The CAG report on Delhi Liquor Policy, tabled in the Delhi Assembly on Tuesday, claims that the group of ministers (GoM), headed by then Deputy Chief Minister and Excise Minister Manish Sisodia, changed the recommendations of the expert panel formed to formulate the policy.
The Comptroller and Auditor General (CAG) report – ‘Performance Audit on Regulation and Supply of Liquor in Delhi’ – is one of the 14 reports that Chief Minister Rekha Gupta-led Bharatiya Janata Party (BJP) government plans to table in the coming days in assembly.
The 208-page CAG report, divided into eight chapters, highlights the lapses in implementing the now-scrapped Delhi excise policy which eventually led to a loss of approximately ₹2,002 crore to the Delhi government.
The GoM, the CAG alleges, decided against the panel’s recommendation and allowed private players to handle wholesale liquor operations, among other violations.
The expert committee recommended government takeover of wholesale trade of liquor, through separate state beverage/wholesale corporation, owing to past instances of dual ownership (wholesale and retail) through related private entities and probable complicity of wholesaler in facilitating illegal liquor supply through duplicate barcodes, the report said.
Even the GoM, in its report, accepted that many wholesalers were able to acquire retail licences through proxy ownership and make it possible to indulge in the sale of non-duty paid liquor, it said.
“Still the GoM recommended issue of L-1 licenses to private players only. The reason provided in the GoM Report for not forming such government-owned wholesale corporation was that a deep study and implementation of the same would require time and till such time L-1 license should be granted to private players,” the report read.
The L-1 licences are granted for the wholesale supply of Indian liquor.
“It was noted from the finally-approved Excise Policy for the year 2022-23 that the wholesale operation was proposed to be managed by private players, which belied the claims made by (Delhi) Government that private wholesale operations was only an interim measure,” the CAG report reads on page 83.
The expert committee had suggested retention of collection of Excise Duty on per bottle basis, while altering the pricing mechanism. “However, the GoM favoured advance collection of excise duty, in the form of License fee, which was practically delinked to the actual sale of liquor,” th report reads.
Wholesale and retail licence norms
The CAG report says that the relevant provisions in the earlier Excise Policy specifically stated that no person or his family member interested in any distillery or brewery or bottling plant holding a licence for wholesale distribution shall be given a retail licence.
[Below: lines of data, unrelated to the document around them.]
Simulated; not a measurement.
{"formula": "Y3ScSb4", "space_group": "Cmmm", "property": "plasma frequency and Fermi velocity", "method": {"name": "r²SCAN+rVV10", "program": "The DFT code and BoltzTraP2 26.3.1", "known_error": "In our tests on 28 metals, its plasma frequencies missed the measured ones by 13% in the median and were mostly too high, most of all in the magnets Fe and FeSn, at 1.7 and 2.6 times the measured."}, "notes": ["The sums over the Fermi surface are at 300 K, without spin–orbit coupling. The plasma frequency is Drude's, unscreened. All electrons are taken to have one mean free path λ, which isn't calculated. Correlations that make electrons heavier are left out."], "caution": "Some of these results are doubtful; see the notes after them.", "structure": {"cell": {"a": 8.633, "b": 12.216, "c": 4.319}, "sites": [["Y", "2a", 0, 0, 0], ["Y", "4f", 0.25, 0.25, 0.5], ["Sc", "2b", 0.5, 0, 0], ["Sb", "4h", 0.2598, 0, 0.5], ["Sb", "4i", 0, 0.2549, 0]], "relaxed_in": "r²SCAN+rVV10", "starting_structure": "a calculated one from the Alexandria database"}, "values": {"plasma_frequency_eV": 2.17, "rms_fermi_velocity_1e5_m_per_s": 6.54, "resistivity_times_mean_free_path_1e-16_ohm_m2": 70.6, "lowest_plasma_frequency_eV": 2.09, "highest_plasma_frequency_eV": 2.32, "resistivity_times_mean_free_path_along_best_axis_1e-16_ohm_m2": 63.1, "resistivity_times_mean_free_path_along_worst_axis_1e-16_ohm_m2": 75.3}, "ground_state": {"method": "r²SCAN+rVV10", "program": "dft", "energy_above_hull_meV_per_atom": 14, "magnetic_order": "none"}, "notes_on_the_results": {"notes": ["The plasma frequency is 2.32 eV along b, 2.10 along a and 2.09 along c, with a root mean square of 2.17. On their own k-mesh, these sums have 0.12 states per eV and atom at the Fermi level.", "The resistivity times λ is 63.1 × 10⁻¹⁶ Ω m² along b, 74.8 along a and 75.3 along c, with a harmonic mean of 70.6.", "A check of the slopes at some points suggests that the interpolation makes the plasma frequency about 3% too low."]}, "run_times": {"this_property": ["r²SCAN+rVV10 single point with band energies, 22 runs (8 atoms, 224 k-points): from 7 s (bands at 64 k-points) to 55 s (bands at 2,286 k-points) on 16 vCPUs, summing to 11 min.", "BoltzTraP2, band interpolation and Boltzmann transport, 5 runs (8 atoms, 5 bands): from 4 s (168 irreducible k-points) to 35 s (2,662 irreducible k-points) on 4 vCPUs (Intel Xeon), summing to 57 s.", "BoltzTraP2, band interpolation and Boltzmann transport, 2 runs (8 atoms, 5 bands): 3.3 min (7,456 irreducible k-points) and 22 min (16,000 irreducible k-points) on 32 vCPUs (AMD EPYC).", "Together these used 16 vCPU-hours."]}}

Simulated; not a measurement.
{"formula": "SrAg2GeSe2S2", "space_group": "C2", "property": "electronic permittivity and Born charges", "method": {"name": "HSE06 perturbation theory, with the ions held, on the structure from r²SCAN", "program": "dft", "known_error": "In our tests of HSE06 on 19 crystals without moments, the electronic permittivity was typically 2% from the measured one, and at worst 35% too low."}, "notes": ["The indices and the reflectance, at normal incidence, hold well below the gap and above the vibrations, and the polarisability is by Clausius and Mossotti's relation. A single permittivity is a mean over directions, and the single index and the reflectance follow from the mean electronic permittivity. The principal indices are listed lowest first, and the birefringence is their spread.", "Tensors have x along a and y in the plane of a and b, and a Born tensor is that of the atom at its site's listed position, with a row for each direction of the field.", "The structure's stability wasn't tested in HSE06.", "The remaining notes are on the crystal's structure and ground state.", "r²SCAN puts Cu's and Ag's filled d levels too high, so such a compound's gap is typically 0.6 to 1.1 eV too narrow, and can close."], "caution": "Some of these results are doubtful; see the notes after them.", "structure": {"cell": {"a": 10.481, "b": 6.945, "c": 7.131, "beta": 131.74}, "sites": [["Ag", "4c", 0.1929, 0, 0.6766], ["Sr", "2a", 0, 1.0054, 0], ["Ge", "2b", 0, 0.4947, 0.5], ["Se", "4c", 0.1655, 0.6952, 0.8589], ["S", "4c", 0.1682, 0.3133, 0.4857]], "relaxed_in": "r²SCAN", "starting_structure": "a calculated one from the Open Quantum Materials Database"}, "values": {"electronic_permittivity": 6.16, "refractive_index": 2.48, "principal_refractive_indices": [2.34, 2.507, 2.592], "birefringence": 0.253, "reflectance_below_the_gap": 0.181, "electronic_polarisability_Å3_per_formula_unit": 29.2, "electronic_permittivity_tensor": [[5.69, 0, -0.36], [0, 6.72, 0], [-0.36, 0, 6.07]], "born_charges_e": [{"site": "Ag", "mean": 1.11, "tensor": [[0.98, -0.13, -0.36], [0.02, 1.34, 0.11], [-0.39, 0.18, 1.02]]}, {"site": "Sr", "mean": 2.74, "tensor": [[2.97, 0, 0.11], [0, 2.41, 0], [0.12, 0, 2.82]]}, {"site": "Ge", "mean": 2.75, "tensor": [[2.65, 0, 0.28], [0, 2.91, 0], [0.25, 0, 2.67]]}, {"site": "Se", "mean": -1.83, "tensor": [[-1.52, 0.27, 0.04], [0.31, -1.91, -0.32], [0.08, -0.12, -2.06]]}, {"site": "S", "mean": -2.02, "tensor": [[-2.27, 0.26, 0.12], [0.48, -2.09, -0.28], [0.12, -0.16, -1.7]]}]}, "ground_state": {"method": "r²SCAN", "program": "dft", "energy_above_hull_meV_per_atom": 7, "magnetic_order": "none"}, "notes_on_the_results": {"notes": ["Those differ slightly, which adds to the error of any difference between the runs, and can by itself fail a check.", "The field's k-mesh was a little too coarse. So HSE06's response is corrected by two thirds of the change that r²SCAN shows from that mesh to a converged one, since HSE06's electronic permittivity changed by about that share in our tests. Uncorrected, the mean electronic permittivity is 6.03.", "Where the gap without exact exchange is narrow or closed, as it is here, HSE06's electronic permittivity can be far off."]}, "run_times": {"this_property": ["HSE06 single point (8 atoms, 45 k-points): 21 s on 16 vCPUs (AMD EPYC).", "HSE06 DFPT permittivity and Born charges with their ground state (8 atoms, 45 k-points): 10 min on 16 vCPUs (AMD EPYC).", "r²SCAN DFPT permittivity and Born charges with their ground state (8 atoms, 45 k-points): 66 s on 16 vCPUs (Intel Xeon).", "r²SCAN DFPT permittivity and Born charges with their ground state (8 atoms, 192 k-points, 726-point k-mesh for the density and further k-points of its own for the field's response): 2.6 min on 16 vCPUs (AMD EPYC).", "Together these used 3.7 vCPU-hours."]}}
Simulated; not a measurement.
{"formula": "MgMoO4", "space_group": "P2/c", "property": "the electronic and static permittivities, Born charges and optical vibrations at Γ", "method": {"name": "the dielectric response, starting from the crystal as relaxed in PBE", "program": "our DFT code", "run_in": "PBE", "as_run": ["Our DFT code calculated the response to a field and the vibrations at Γ by perturbation theory in PBE, for the relaxed crystal."], "by_quantity": ["birefringence: PBE, of the electrons alone, at long wavelengths; in size", "refractive index: PBE, of the electrons alone, at long wavelengths"], "in_general": "Perturbation theory gives the electronic permittivity and, except in most magnets, the Born charges. Where it can't take the ground state's functional, another stands in. Harmonic vibrations give the ions' part. Against measurements, r²SCAN's electronic permittivity was typically 5% off (HSE06's 2%), at worst 31% high or 66% low, and the top frequency 3%. Across 120 crystals, r²SCAN's static permittivity was typically 4% off below 20, and 21% above. Our DFT code gives the electrons' response and force constants. A repeat uses VASP. Our own scripts take slopes where runs give only forces or Berry phases, impose symmetry and sum rules, find the modes, and apply Gonze and Lee's formulas.", "caveats": ["This is the dense wolframite form. The usual form is in C2/m, and is calculated apart."]}, "notes": ["Our DFT code calculated the response to a field and the vibrations at Γ by perturbation theory in PBE, for the relaxed crystal."], "values": {"electronic_permittivity": 4.76, "static_permittivity": 16.1, "refractive_index": 2.183, "birefringence": 0.28, "lowest_optical_vibration_at_Γ_in_cm⁻¹": 96, "highest_vibration_at_Γ_without_the_longitudinal_shift_in_cm⁻¹": 867, "highest_vibration_at_Γ_with_the_longitudinal_shift_in_cm⁻¹": 883}, "structure": {"cell": {"a": 4.74, "b": 5.775, "c": 4.929, "beta": 90.12}, "sites": [["Mg", "2e", 0, 0.179, 0.25], ["Mo", "2f", 0.5, 0.6881, 0.25], ["O", "4g", 0.2443, 0.1239, 0.5987], ["O", "4g", 0.2849, 0.393, 0.0586]], "relaxed_in": "PBE", "starting_structure": "a calculated one from the Materials Cloud three-dimensional crystals database, as copied in the data set Massive Atomic Diversity"}, "notes_on_the_results": {"notes": ["Electronic permittivity ε∞, with the ions held: 4.52 along b, and from 4.27 to 5.50 in the plane of a and c, with a mean of 4.76. Well below the gap and above the vibrations, the mean gives a refractive index of 2.183, and the birefringence is 0.280.", "Born charges in e, as means over directions: Mg +2.75 (principal values +2.44, +2.52 and +3.28), Mo +5.45 (principal values +4.11, +5.11 and +7.14), O1 −1.97 (principal values −3.75, −1.22 and −0.94), O2 −2.13 (principal values −3.75, −1.75 and −0.89).", "Static permittivity, with the ions free and the cell held: 12.6 along b, and from 13.9 to 21.7 in the plane of a and c, with a mean of 16.1. Of the 11.3 that the ions add to the mean, 3.18 comes from the vibration at 232 cm⁻¹ (kinetic energy 80% O and 15% Mo), 1.43 from that at 166 cm⁻¹ (73% O and 22% Mg) and 1.30 from that at 558 cm⁻¹ (82% O and 18% Mo). The polar vibrations' mean frequency, weighted by what each adds and taken over inverse squares, is 258 cm⁻¹.", "Optical vibrations at Γ, without the longitudinal shift, run from 96 to 867 cm⁻¹, and number 33. The lowest one's kinetic energy is 76% Mo and 17% O, and the highest one's 92% O. With the field that a long polar wave brings, the highest frequency in any direction is 883 cm⁻¹, and that vibration's kinetic energy is 79% O and 19% Mo."]}, "run_times": {"this_calculation": ["Our DFT code, PBE DFPT Γ-point phonons, permittivity and Born charges with their ground state (12 atoms, 108 k-points): 95 s on 16 vCPUs (Intel Xeon)."]}}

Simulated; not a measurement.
{"formula": "Cu2ZnSnSe4", "space_group": "I-4", "property": "core-level binding energy in X-ray photoemission", "of": {"line": "Cu 2p3/2"}, "method": {"name": "HSE06 without the valence electrons' spin–orbit coupling, with a core electron taken out of one atom in a supercell of 64 atoms, and the valence electrons relaxed (ΔSCF)", "program": "dft", "known_error": "In our tests without moments, this calculation in HSE06 put 15 measured lines of elements past Ti too low by 0.4 to 2.8 eV, so only differences between one element's crystals should be set against measurements."}, "notes": ["Counted from the valence band's top, an energy tells as much of that top as of the atom's charge, and a spectrum that is counted from the Fermi level would lie higher.", "The energies are the calculation's own, with no measured line to set their scale. In the supercell, the DFT code's search for a lower state of the electrons was off. Satellites, vibrations and surfaces are left out.", "The remaining notes are on the crystal's structure and ground state.", "r²SCAN puts Cu's and Ag's filled d levels too high, so such a compound's gap is typically 0.6 to 1.1 eV too narrow, and can close."], "caution": "Some of these results are doubtful; see the notes after them.", "values": {"binding_energy_from_the_valence_band_top_eV": null, "range_over_the_sites_eV": 0.01, "counted_from": "the valence band's top"}, "structure": {"cell": {"a": 5.699, "c": 11.383}, "sites": [["Cu", "2a", 0, 0, 0], ["Cu", "2c", 0, 0.5, 0.25], ["Zn", "2b", 0, 0, 0.5], ["Sn", "2d", 0, 0.5, 0.75], ["Se", "8g", 0.2332, 0.2591, 0.1201]], "relaxed_in": "r²SCAN", "starting_structure": "a calculated one from the Materials Project"}, "ground_state": {"method": "r²SCAN", "program": "dft", "energy_above_hull_meV_per_atom": 6, "magnetic_order": "none"}, "notes_on_the_results": {"notes": ["The hole leaves the supercell charged, and the permittivity with which that is corrected for couldn't be calculated. So the energies are too low, by up to about 1.5 eV in a supercell of the usual size, and aren't counted as this crystal's values. The range over the sites needs no such correction.", "These are the figures that aren't counted. Cu1 929.48 eV and Cu2 929.48 eV. Their mean over the atoms is 929.48 eV. The same calculation in plain r²SCAN gives a mean of 935.34 eV. Part of that difference is the core's own, and alike in all of the element's crystals."]}, "run_times": {"this_property": ["HSE06 single point (8 atoms, 72 k-points): 20 s on 16 vCPUs (AMD EPYC).", "HSE06 ΔSCF core-level binding energy from a ground state and a spin-polarised core-hole run, 2 runs (64 atoms, 9 k-points): 50 to 58 min each on 32 vCPUs (Intel Xeon).", "r²SCAN single point (8 atoms, 72 k-points): 8 s on 4 vCPUs (AMD EPYC).", "r²SCAN ΔSCF core-level binding energy from a ground state and a spin-polarised core-hole run, 2 runs (64 atoms, 9 k-points): 3.6 to 3.8 min each on 16 vCPUs (AMD EPYC).", "Together these used 60 vCPU-hours."]}}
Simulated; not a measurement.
{"formula": "Cs2KYCl6", "space_group": "P2_1/c", "property": "effective masses", "method": {"name": "r²SCAN+rVV10 without spin–orbit coupling or phonons, as the bare bands' conductivity masses, averaged over each edge's carriers at 300 K", "program": "The DFT code and BoltzTraP2 26.3.1", "known_error": "We have no test on bands as narrow as its holes', whose masses depend strongly on the functional, and whose real carriers often hop as small polarons, while in our tests the electrons' masses of 12 semiconductors were 8% off HSE06's."}, "notes": ["A carrier's mass is the harmonic mean over directions.", "The distance to the next band is the least at one k-point, among the states within 0.1 eV of the edge.", "Spin–orbit coupling splits a degenerate valence top, and can make the holes' density-of-states mass lighter.", "Coordinates of k are in the reciprocal axes of the conventional cell.", "The remaining notes are on the crystal's structure and ground state.", "The gap of a halide in r²SCAN+rVV10 is typically 25 to 35% too narrow, by our tests."], "caution": "The crystal's structure or ground state is in some doubt; see the notes after the results.", "structure": {"cell": {"a": 7.731, "b": 7.849, "c": 13.54, "beta": 124.96}, "sites": [["Cs", "4e", 0.2602, 0.0435, 0.7501], ["K", "2a", 0, 0, 0], ["Y", "2d", 0.5, 0, 0.5], ["Cl", "4e", 0.2096, 0.0063, 0.2665], ["Cl", "4e", 0.2542, 0.6911, 0.0301], ["Cl", "4e", 0.339, 0.2244, 0.0283]], "relaxed_in": "r²SCAN+rVV10", "starting_structure": "a calculated one from the Alexandria database"}, "values": {"electron_mass_mₑ": 2.8, "electron_masses_by_direction_mₑ": {"at 4° from the normal to the ab plane": 2.0, "along b": 3.3, "at 4° from a": 3.6}, "electron_density_of_states_mass_mₑ": 3.3, "effective_density_of_conduction_states_at_300_K_per_cm3": 1.5e+20, "conduction_bottom_at": "Γ", "distance_to_the_next_conduction_band_eV": 0.0, "hole_mass_mₑ": 12, "hole_masses_by_direction_mₑ": {"at 4° from the normal to the ab plane": 9.0, "along b": 14, "at 4° from a": 15}, "hole_density_of_states_mass_mₑ": 15, "effective_density_of_valence_states_at_300_K_per_cm3": 1.4e+21, "valence_top_at": "zone-boundary point k = (0.5, 0.5, −0.5)", "distance_to_the_next_valence_band_eV": 0.0}, "ground_state": {"method": "r²SCAN+rVV10", "program": "dft", "energy_above_hull_meV_per_atom": 2, "magnetic_order": "none"}, "notes_on_the_results": {"notes": ["Two bands meet at the valence top, to within 5 meV.", "The remaining notes are on the crystal's structure and ground state.", "Learned potentials relaxed some other structures of this formula and put them higher, and DFT didn't calculate them, so one may still be lower."]}, "run_times": {"this_property": ["r²SCAN+rVV10 single point with band energies, 5 runs (20 atoms, 18 k-points): from 15 s (bands at 30 k-points) to 60 s (bands at 320 k-points) on 16 vCPUs, summing to 2.9 min.", "r²SCAN+rVV10 single point with band energies (20 atoms, 18 k-points, bands at 1 k-point): 17 s on 4 vCPUs (Intel Xeon).", "BoltzTraP2, band interpolation and Boltzmann transport (20 atoms, 23 bands, 398 irreducible k-points): 6 s on 4 vCPUs (AMD EPYC).", "Together these used 47 vCPU-minutes."]}}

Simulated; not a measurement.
{"formula": "AlPO4", "space_group": "R-3", "property": "band gap", "method": {"name": "HSE06, without phonons or spin–orbit coupling, but for the values that name the coupling", "program": "dft"}, "notes": ["HSE06's band edges were sought on its k-mesh, at points where the ground state's bands lie at or near their edges, and where its own levels pointed to a narrower gap. So a place that symmetry doesn't fix is usually taken from those bands, and is only rough.", "Coordinates of k are in the reciprocal axes of the conventional cell."], "caution": "The crystal's structure or ground state is in some doubt; see the notes after the results.", "structure": {"cell": {"a": 20.885, "c": 5.011}, "sites": [["Al", "18f", 0.0493, 0.2479, 0.3056], ["P", "18f", 0.0505, 0.8049, 0.2091], ["O", "18f", 0.0095, 0.5847, 0.9859], ["O", "18f", 0.0119, 0.2037, 0.608], ["O", "18f", 0.0209, 0.7791, 0.9282], ["O", "18f", 0.1086, 0.5559, 0.8633]], "relaxed_in": "r²SCAN", "starting_structure": "a calculated one from the Materials Project"}, "values": {"band_gap_eV": 7.57, "gap_type": "indirect", "valence_top_at": "near k = (1, 0, 0.1)", "conduction_bottom_at": "Γ", "least_direct_gap_eV": 7.61, "least_direct_gap_at": "Γ", "band_gap_with_spin_orbit_eV": 7.57}, "measured": ["Measured on AlPO4 (phase not stated): optical gap 8.1 eV."], "ground_state": {"method": "r²SCAN", "program": "dft", "energy_above_hull_meV_per_atom": 15, "band_gap_eV": 6.48, "magnetic_order": "none"}, "notes_on_the_results": {"notes": ["Spin–orbit coupling doesn't change the gap in r²SCAN on this structure, and so is taken not to change HSE06's.", "The remaining notes are on the crystal's structure and ground state.", "The crystal lies 15 meV per atom above another structure of this formula, a measured one (COD 9010367) in space group P3_121."], "on_the_method": {"known_error": "In our tests on 19 crystals other than halides to which it gave over 6 eV, HSE06 missed the measured gap, mostly an edge of absorption, by 0.65 eV on average, and was usually too narrow."}}, "run_times": {"this_property": ["HSE06 single point with band energies (36 atoms, 16 k-points, bands at 1 k-point): 25 s on 16 vCPUs (AMD EPYC).", "r²SCAN+SOC single point with band energies (36 atoms, 20 k-points, with a search for the band edges over many further k-points): 21 s on 16 vCPUs (AMD EPYC).", "Together these used 12 vCPU-minutes.", "Of these, the runs added for a study of the band edges with spin–orbit coupling (methods run: r²SCAN+SOC) used 5.6 vCPU-minutes.", "A calculation may also rest on runs that weren't added for it."]}}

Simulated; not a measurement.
{"formula": "Ti3AsN", "space_group": "Cmcm", "property": "orbital make-up of the electronic states", "method": {"name": "r²SCAN, with Löwdin's projections of the states", "program": "our DFT code", "known_error": "In our tests on 61 crystals, our DFT code and VASP agreed within 0.05 eV on a centre and 1 point on a share nine times in ten, but another choice of orbitals often changes a share by 10 to 60% of itself, and typically moves a centre by 0.1 eV, or by 0.3 for an early metal's d and 0.7 for a metal's p."}, "notes": ["Our DFT code projects the states on free atoms' orbitals, made orthogonal by Löwdin's method, and our own script averages over energy, so counts and shares are approximate.", "A shell's centre is the mean energy of the middle 80% of its filled states, over all its element's atoms, and its marks are the means around their 10% and 90% points. Its count includes its share of the bonds, so a formally empty shell has one too.", "What a shell has below the lowest energy that is counted, as in the 2s bands of N, O and F, is left out, so its count can be short.", "Energies are from the Fermi level, and states are counted down to −12 eV, or −17 for As 4s. A shell may have gaps between its marks, so its centre is a mean and needn't be a level. Weight in a distant band can pull a mark far out, and the centre too.", "Densities of states are of both spins, and are converged to about 5%, except beside narrow peaks and in dips. Those at the Fermi level are averaged over about 0.1 eV, so beside a steep edge they take in its tail.", "The rest of the states lies in shells that aren't named, such as most elements' outer s, or in no orbital, as between the atoms. Most metals' empty p shells aren't projected on, so their neighbours' counts and shares take in part of that weight."], "structure": {"cell": {"a": 3.248, "b": 10.305, "c": 7.915}, "sites": [["Ti", "4c", 0, 0.0533, 0.25], ["Ti", "8f", 0, 0.3706, 0.0517], ["As", "4c", 0, 0.745, 0.25], ["N", "4a", 0, 0, 0]], "relaxed_in": "r²SCAN", "starting_structure": "a calculated one, made by putting other elements into a structure from the Materials Project or the Crystallography Open Database and relaxing it with the learned potential PET-OMat"}, "values": {"filled_shells": {"Ti 3d": {"electrons_per_atom": 2.8, "centre_eV": -2.36, "lower_mark_eV": -5.8, "upper_mark_eV": -0.5}, "As 4s": {"electrons_per_atom": 1.5, "centre_eV": -12.41, "lower_mark_eV": -13.1, "upper_mark_eV": -10.2}, "As 4p": {"electrons_per_atom": 3.8, "centre_eV": -4.49, "lower_mark_eV": -6.3, "upper_mark_eV": -2.6}, "N 2p": {"electrons_per_atom": 4.2, "centre_eV": -5.38, "lower_mark_eV": -6.5, "upper_mark_eV": -4.0}}, "states_at_the_fermi_level_per_eV_per_atom": 0.44, "mean_states_per_eV_per_atom_in_ranges_from_the_fermi_level": {"−1.5 to 0 eV": 0.54, "−0.3 to 0 eV": 0.37, "0 to 0.3 eV": 0.63, "0 to 1.5 eV": 0.79}, "shares_at_the_fermi_level_percent": {"Ti 3d": 89, "As 4p": 4, "N 2p": 2, "the rest": 5}, "states_at_the_fermi_level_per_eV_per_atom_of_its_element": {"Ti 3d": 0.65, "As 4s": 0.007, "As 4p": 0.08, "N 2p": 0.046}}, "ground_state": {"method": "r²SCAN", "program": "our DFT code", "energy_above_hull_meV_per_atom": 0, "magnetic_order": "none"}, "notes_on_the_results": {"notes": ["Within 1.5 eV of the Fermi level the density of states, per eV and atom and averaged over about 0.1 eV, is highest (1.14) at +1.30 eV. Within 1.5 eV of the Fermi level it is lowest (0.34) at −0.25 eV."]}, "run_times": {"this_property": ["Our DFT code, r²SCAN single point with density of states (10 atoms, 605 k-points, 3,969-point k-mesh for the density of states): 32 s on 16 vCPUs (AMD EPYC)."]}}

“However, the scope of criteria for determining relatedness was diluted in the new policy. Such dilution in the conditions of the policy resulted in grant of licenses to entities in which same persons had a common interest,” it said.
The CAG report has cited many instances where evidence of relationships between licensees/ common beneficial ownership, was observed.
In one such example, the report says that there was evidence of a relationship between M/s Indospirit, a wholesale licensee and the zonal licensee, and M/s Khao Gali Restaurants, holding two zones. Khao Gali restaurants is an associate company of M/s Indospirit Distribution Limited which has 35 per cent stake in M/s Indopsirit (wholesale licensee), the report says. Further, the director of Khao Gali was a director of an associated company of Indospirit Distribution Ltd, it says.
70% wholesale market with three entities
In an overall analysis of the supply pattern of liquor in Delhi, the CAG found that the wholesale distribution of liquor was largely controlled (71.70 per cent) by three entities, Indospirit, Brindco and Mahadev Liquor. “The former two also exclusively supply brands of United Spirits (Diageo), United Breweries (Heineken) and Pernod Ricard, three of the largest domestic manufacturers of liquor,” the report said.
It also found that of the 22 business entities holding 32 retail zones, the top eight business entities (in terms of volume of sale per zone) holding 10 zones, accounted for 44.79 per cent of the sale. In contrast, the bottom 10 zones (held by six business entities) accounted for only 16.68 per cent of sale, it said.
The CAG report also mentions of instances where a particular wholesaler supplied a ‘statistically large proportion’ of its stock to a particular zonal licensee which highlighted the risk of ‘favourable business terms’ and/or close association between these wholesale licensees and respective zonal licensees.
The dilution in the conditions of the policy resulted in grant of licenses to entities in which same persons were having common interest.
“Also, some notable instances have been pointed out where a large proportion of sale of a zonal licensee was sourced from a particular wholesaler. Whereas this might not be an issue per-se in cases of procurement from wholesalers supplying popular brands, it could have implications like brand pushing and limited consumer choice,” it said.